To me, this development simply underscores the issue with excess foundry capacity that intel has faced for some time. It is not sprung out of a need in the ARM eco system.
 
And of course just like in mobile SoCs Intel face market constraints. Samsung won't shift their business to Intel, and they couldn't hook Apple even when they did have a clearer process lead. Qualcomm? Mediatek? Huawai and the other chinese outfits? Just where is the profitable business to be found for intel?
To me, this development simply underscores the issue with excess foundry capacity that intel has faced for some time. It is not sprung out of a need in the ARM eco system.
There's also another issue: if Intel process really is that much better, can Intel really afford to accept to fab designs that could compete against their Core/Xeon lines?
 
Except that during Otellini Intel tried hard to push x86 everywhere they could. This has failed in some segments, and it looks like they are still trying to push x86 in IoT where the x86 tax is even heavier than for mobile.

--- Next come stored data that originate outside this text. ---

Computed values

## a-InGaZnO4 at a low density of 5.24 g/cm³, H atom (neighbours Ga at 1.64 Å (which has 3 O), Ga at 1.85 Å (3 O); nearest O at 2.71 and 2.76 Å) at an O vacancy holding two H (charge 0; as two H on metals; the missing O was bonded to 2 Ga and 1 Zn; nearest metals Ga at 1.7 Å, Ga at 1.9 Å, Zn at 3.4 Å, In at 3.9 Å and Ga at 4.1 Å)
LAK on r²SCAN geometries results
remark: such values missed their lab check, which had only other elements; a learned potential made the glass
²H quadrupole coupling C_Q (eQV_zz/h): 0.088 MHz
asymmetry ηQ of the quadrupole coupling tensor: 0.10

That's what I would think based on everything I associate the IoT term with but Intel seems to have a non-standard notion of what IoT is. Actually, I'm not sure if they have a notion at all. Their newly ostensibly IoT-focused SoCs look like their typical previous generation Atom apps processor SoCs with quad cores, ~2.4GHz clock speed and upgraded Gen 9 GPUs. All with a higher slated power budget. Not at all fitting for what comes to my mind when someone says IoT, which is mainly integration into appliances or small wearables.

They've demoed it in a tiny PCB with a camera which, given the power requirements, doesn't really make a lot of sense except as a component in a much larger product. I suppose they see the GPUs as being useful for computer vision processing instead of graphics, but I really doubt this is going to be a killer app for IoT.

Not going to be too surprised if they announce a Cannonlake based IoT platform next.